TO DO. Only the lines below starting at the one containing "[DFT (LDA)] WMo3S8, 2D" and ending at the one containing "[DFT-r2SCAN] 3C-SiC (space" belong in the answer, each copied exactly.

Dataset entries
{"compound": "monoclinic Ga2AsSb", "space_group": "No. 8", "method": "AM05", "V/N [Å³/atom]": 26.2}
{"compound": "rhombohedral SnGeSSe", "space_group": "No. 160", "system": "(11-20) surface, 8.0 Å slab", "method": "DFT-PBEsol", "surface formation energy [J/m^2]": 0.27}
{"compound": "SnSiGeO6", "space_group": "P1", "system": "neutral O vacancy (site 1 of 6), 27-atom cell, from the pure elements", "method": "DFT-PBEsol", "defect formation energy [eV]": 3.60}
{"compound": "W2STe3", "space_group": "P3m1", "system": "Cl substituting for S, 1 in 4", "method": "DFT (LDA)", "remark": "doubtful: it includes the strain energy of another functional's geometry", "substitution energy [eV]": 0.98}
{"compound": "rhombohedral SnSb2Te4", "space_group": "No. 166", "system": "2D sheet, 1-layer", "method": "DFT-HSE06", "computed Eg (direct) [eV]": 0.967}
{"compound": "orthorhombic Ga3PAs2", "space_group": "No. 44", "system": "(010) surface, 17.8 Å slab", "method": "HSE06@PBE", "computed Eg (direct) [eV]": 1.916}
{"compound": "tetragonal HfSi5N8", "space_group": "No. 82", "system": "neutral nitrogen vacancy defect (next to 3 Si), 28-atom cell, chemical potentials of the pure elements", "method": "PET-OMat-S (machine-learned potential)", "defect formation energy [eV]": 4.34}
{"compound": "CoO", "system": "(001) film, about 12 Å thick", "method": "rVV10+U", "remark": "not the ground state", "net magnetic moment μ [μB per atom]": 1.50}
{"compound": "rhombohedral Sn2Si3C2Ge3", "space_group": "No. 160", "system": "(11-20) surface, 7.4 Å slab", "method": "vdW-DF-C09", "electron work function [eV]": 4.42}
{"compound": "white tin (Sn)", "system": "(001) surface, 8.7 Å slab", "method": "DFT-r2SCAN", "avg. NN distance rNN [angstrom]": 2.981, "slab thickness between the outermost nuclei [angstrom]": 7.405, "smallest interatomic separation [angstrom]": 2.941}
{"compound": "chalcopyrite CuGaSe2", "system": "(110) surface, 11.9 Å slab", "method": "DFT-PBE", "ionisation energy [eV]": 5.11}
{"compound": "Hf3Si3N8", "space_group": "R-3m", "system": "O substituting for N (next to 1 Hf and 3 Si), 1 in 16", "method": "DFT-PBE", "length of lattice vector a [angstrom]": 5.909, "c [angstrom]": 15.29, "doped-site bond distance d_avg, averaged over the 4 nearest neighbours [angstrom]": 2.111, "relative change in mean atomic volume [%]": 0.252}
Computed values

Within CAM-B3LYP, C₂₀H₁₄MnO₁₀ (P-1) is found to have a calculated band gap of 5.63 eV.
Within MS2, Ga2AlAs3 (I-4m2) (+1.2% biaxial strain in the (001) plane) is found to have a calculated band gap of 1.24 eV.
Within HSE, GeIr₂LaSi (I4mm) is found to have a calculated band gap of 0.00 eV.
C₃Cl₃N₃ (C2/c) (under an applied pressure of 8 GPa) was studied in rMS-RPBEl, where its calculated band gap equals 3.57 eV.
Within GGA-PBEsol, Hg₃STe₂ (Imm2) (using the Cd₃STe₂ cell parameters) is found to have a calculated band gap of 0.00 eV.
Within HSE, AgAlHfPd (P-43m) is found to have a calculated band gap of 0.00 eV.
Within HSE, Mg2GeS4 (P-3m1) is found to have a calculated band gap of 2.85 eV.
Cr7Al (I4/mmm) was studied in r²SCAN, where its calculated band gap equals 0.00 eV.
Calculated properties

Compound  Symmetry  Case  Method  Remark  Quadrupole coupling eQVzz/h of ⁶⁷Zn [MHz]  Net spin on the atom (in its Voronoi cell) [electrons]
ZnO  -  nitrogen substituting for oxygen adjacent to a zinc vacancy, charge +1, spin 1, about C1 symmetry, nucleus: Zn with 3 O at 1.93 to 1.96 Å and 1 N at 2.19 Å, 2.19 Å from the atom with the most spin  r2SCAN on HSE06 geometries  -  27.4  0.055
monoclinic InGaZnO4  P2/m  zinc-on-indium antisite defect, Ga and Zn ordered in rows, charge +1, spin 1, on the In site with 6 O at a mean 2.19 Å, about Cs symmetry, nucleus: Zn with 4 O at 1.95 to 2.06 Å, 2.06 Å from the atom with the most spin, mean of 2 alike  r2SCAN on HSE06 geometries  -  17.9  0.040
Si  -  substitutional zinc adjacent to substitutional zinc, charge +1, spin 1/2, about C2h symmetry, nucleus: Zn with 3 Si at 2.37 to 2.41 Å and 1 Zn at 2.77 Å, part of the defect, 2.37 Å from the atom with the most spin, mean of 2 alike  DD-PBE0 on HSE06 geometries  probably depends on the cell's size; sensitive to the k-mesh  48.0  0.050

DFT results

1. TiZrS4 [P-3m1], +1.2% biaxial strain in the (0001) plane: r²SCAN+D3(BJ) ΔE vs. the undeformed cell 2.970 meV/atom, half-trace of the in-plane stress tensor (compression negative) 1.989 GPa
2. AgAsCa [P6̄2m, #189], +1.6% equibiaxial strain in (0001): DFT-r2SCAN volume per atom 21.9 A^3/atom; vs lab value: unstrained AgAsCa (P-62m): volume 21.32 Å³/atom (diffraction)
3. Al₂Ru [I4/mmm, #139], -1% equibiaxial strain in (001): DFT-PBEsol volume per atom 13.6 A^3/atom
4. LaNaOS [P4/nmm, #129]: DFT (LDA) directionally averaged hole effective mass (harmonic mean) 0.743 m_e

Calculated properties

Crystal & Space group & System & Theory & Calculated smallest direct gap [eV] \\
\hline
Al2 Cd1 Se2 Te2 & No. 5 & biaxially strained by +3% in the (001) plane & HSE06@PBE & 2.189 \\
Al2 La1 O6 Y1 & No. 155 & - & LAK & 5.337 \\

Computed values

According to WC, barium orthovanadate [R-3m, rhombohedral] (remark: doubtful: it includes the strain energy of another functional's geometry) has an enthalpy of formation of -3.15 eV atom⁻¹.
According to DFT-LDA, Ca3Mg4 [P63/m, hexagonal] (remark: doubtful: it includes the strain energy of another functional's geometry) has an enthalpy of formation of -0.02 eV atom⁻¹.
At the r2SCAN meta-GGA level, MgMnSi [P4/nmm, tetragonal] (remark: doubtful) shows an enthalpy of formation of -0.24 eV atom⁻¹.
At the DFT (PBEsol) level, ordered FeCoPd2As0.5P1.5 [Fmm2, orthorhombic] shows an enthalpy of formation of -0.58 eV atom⁻¹.
According to HSE06 hybrid DFT, CaCu2Si [R-3m, rhombohedral] (remark: doubtful: it includes the strain energy of another functional's geometry) has an enthalpy of formation of -0.29 eV atom⁻¹.
According to HSE06 hybrid DFT, CsPb2Cl5 [Immm] has an enthalpy of formation of -1.47 eV atom⁻¹.
According to MS-B86bl, PbFe2SnO6 [Pmn21] (remark: not the ground state; doubtful: it includes the strain energy of another functional's geometry) has an enthalpy of formation of -1.06 eV atom⁻¹.
According to DFT (PBEsol), TiW3O8 [P2] has an enthalpy of formation of -2.22 eV atom⁻¹.
At the BEEF-vdW level, Hf12Co3Pt [Fm-3, cubic] shows an enthalpy of formation of -0.07 eV atom⁻¹.
According to r2SCAN+SOC, YScSe2 [P-3m1, trigonal] has an enthalpy of formation of -1.89 eV atom⁻¹.
According to HSE06 hybrid DFT, barium orthosilicate [P21/m, monoclinic] has an enthalpy of formation of -3.08 eV atom⁻¹. In experiments on Ba2SiO4 (Pnma), the formation enthalpy is -2287.8 kJ/mol, or -3.3874 eV/atom (298 K).
According to WC, YPd2Au8 [C2/m] (remark: doubtful: it includes the strain energy of another functional's geometry) has an enthalpy of formation of -0.30 eV atom⁻¹.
Ti5Al (Cmmm) (-0.8% biaxial strain in the (001) plane) was studied in PET-MAD-S 1.6 (machine-learned potential), where its cell volume per atom equals 16.8 Å^3/atom. LuZnPO (R-3m) (-2.4% uniaxial strain along [0001]) was studied in HSE06, where its cell volume per atom equals 15.8 Å^3/atom.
Simulation summary

Calculations on the V-Nb-Sn compound VNb5Sn2 in P-4m2, No. 115 with DFT-r2SCAN yield an average volume per atom of 18.1 Å³ per atom.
Calculations on a neutral yttrium monovacancy in AsPt5Y (space group P4/mmm) (28-atom supercell, elemental reference states) with HSE06 hybrid DFT (remark: doubtful: it includes the strain energy of another functional's geometry) yield a ΔEf of 5.9 eV.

First-principles data

[DFT-PBEsol] InScN2 (space group P4/mmm) (remark: without LO-TO splitting): highest optical phonon frequency at Γ = 507 cm^-1
[DFT-PBEsol] GaNaSSe, 2D slab: N(E) within ~0.2 eV of EF = 1.376 states/eV per atom
[DFT (LDA)] As, sheet, -2% biaxial strain in its plane (remark: doubtful): energy relative to the unstrained structure = 8.810 meV/atom
[DFT-PBEsol] RuWO4 (space group Cmmm), -1.5% (100) biaxial strain: a-axis length = 6.793 angstrom, lattice parameter b = 6.728 angstrom, cell parameter along the c axis = 2.739 angstrom, calculated density = 9.258 g/cm3, mean distance to the closest neighbouring atom = 1.935 angstrom, shortest O nearest-neighbour distance = 1.926 angstrom
[PET-OMat-S+D3(BJ) (machine-learned potential)] In3GaTeSe3 (space group P3m1): V/N = 29.4 A^3/atom
[HSEsol] PtHfSi (space group Pnma): calculated Eg = 0.00 eV
[DFT-r2SCAN] In7AlN8 (space group Pm), +1% biaxial strain in the (001) plane: V/N = 15.1 A^3/atom
[DFT-r2SCAN] zinc-blende SiSn: V/N = 27.2 A^3/atom
[DFT-PBEsol] hessite (Ag2Te): a-axis length = 7.835 angstrom, lattice parameter b = 4.405 angstrom, cell parameter along the c axis = 8.986 angstrom, calculated density = 8.711 g/cm3, mean distance to the closest neighbouring atom = 2.822 angstrom, conventional unit cell angle β = 122.4 degrees; vs observed: a = 8.162, b = 4.467, c = 8.973 Å (monoclinic beta phase, P21/c setting, on the paper's own axes), density = 8.5 g/cm³ (hessite)
[PBE+D3(BJ)] HfO2 (space group P-3m1): mean distance to the closest neighbouring atom = 2.108 angstrom, a-axis length = 3.240 angstrom, cell parameter along the c axis = 4.662 angstrom, avg. NN distance at the O site (3 neighbors) = 2.108 angstrom
[revPBE] AlCuBe4 (space group F-43m): calculated Eg = 0.00 eV
[DFT-HSE06] Mn4O5 (space group Cmcm) (remark: not the ground state): magnetic moment = 2.00 μB/atom
[PBE+U] In16Pt7Eu2 (space group Cmmm): formation energy from the elements = -0.49 eV atom⁻¹
[DFT (LDA)] WMo3S8, 2D slab, isotropic in-plane strain of +3.2%: calculated Eg = 1.20 eV
[PET-MAD-S 1.6 (machine-learned potential)] orthorhombic Cu3LaBa2O7, +2% (001) biaxial strain: V/N = 14.1 A^3/atom
[HSE06@PBE] Zn2InAlO5 (space group P63/mmc), +2% biaxial strain in the (0001) plane, other dimensions held: calculated minimum direct band gap = 3.328 eV
[DFT-r2SCAN] Zr5PbBa4O15 (space group Cmmm): V/N = 14.8 A^3/atom
[DFT-PBE] Mg3Zn5Te8 (space group Pmm2), Pmm2 order with 54% unlike pairs: calculated minimum direct band gap = 1.479 eV
[PBEsol+D3] orthorhombic ZnSiN2 (space group Pna21), +0.5% biaxial strain in the (001) plane: hole effective mass (harmonic mean over directions) = 1.152 m_0, energy relative to the unstrained structure = 0.754 meV/atom, direction-averaged in-plane stress σip (positive for tension) = 2.305 GPa
[DFT-PBE] cubic NbSrO3, under uniaxial strain of -2% in the [001] direction: N(E) within ~0.2 eV of EF = 0.230 states/eV per atom
[DFT-r2SCAN] 3C-SiC (space group F-43m), +1.5% (110) biaxial strain: V/N = 10.6 A^3/atom; vs observed: unstrained SiC (F-43m): volume = 10.35 Å³/atom (diffraction)
[PBE+D3(BJ)] Al2TeSe (space group R3m) (remark: doubtful): cell parameter along the c axis = 24.92 angstrom
[DFT-PBE] Ag2CO3 (space group C2/m), on the lattice of Na2CO3: mean distance to the closest neighbouring atom = 1.677 angstrom, mean first-shell distance at the Ag site = 2.534 angstrom
[r2SCAN+rVV10] AlTi6SiC4 (space group P-6m2) (remark: doubtful: it includes the strain energy of another functional's geometry): formation energy from the elements = -0.95 eV atom⁻¹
Simulation summary

Q: What does GGA-PBE give for PX-phase lead titanate (-1% uniaxial strain along [001])?
A: The conduction-band effective mass is 1.14 m_0.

{"formula": "monoclinic HfO2", "sg": "P21/c", "case": "W on Hf's site, charge 0, spin 1, about C1 symmetry", "xc": "HSE06", "net spin on all the Hf atoms [electrons]": 0.06, "net spin on all the O atoms [electrons]": 0.42, "net spin on all the W atoms [electrons]": 1.52}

EXERCISE ANSWER.
[DFT (LDA)] WMo3S8, 2D slab, isotropic in-plane strain of +3.2%: calculated Eg = 1.20 eV
[PET-MAD-S 1.6 (machine-learned potential)] orthorhombic Cu3LaBa2O7, +2% (001) biaxial strain: V/N = 14.1 A^3/atom
[HSE06@PBE] Zn2InAlO5 (space group P63/mmc), +2% biaxial strain in the (0001) plane, other dimensions held: calculated minimum direct band gap = 3.328 eV
[DFT-r2SCAN] Zr5PbBa4O15 (space group Cmmm): V/N = 14.8 A^3/atom
[DFT-PBE] Mg3Zn5Te8 (space group Pmm2), Pmm2 order with 54% unlike pairs: calculated minimum direct band gap = 1.479 eV
[PBEsol+D3] orthorhombic ZnSiN2 (space group Pna21), +0.5% biaxial strain in the (001) plane: hole effective mass (harmonic mean over directions) = 1.152 m_0, energy relative to the unstrained structure = 0.754 meV/atom, direction-averaged in-plane stress σip (positive for tension) = 2.305 GPa
[DFT-PBE] cubic NbSrO3, under uniaxial strain of -2% in the [001] direction: N(E) within ~0.2 eV of EF = 0.230 states/eV per atom
[DFT-r2SCAN] 3C-SiC (space group F-43m), +1.5% (110) biaxial strain: V/N = 10.6 A^3/atom; vs observed: unstrained SiC (F-43m): volume = 10.35 Å³/atom (diffraction)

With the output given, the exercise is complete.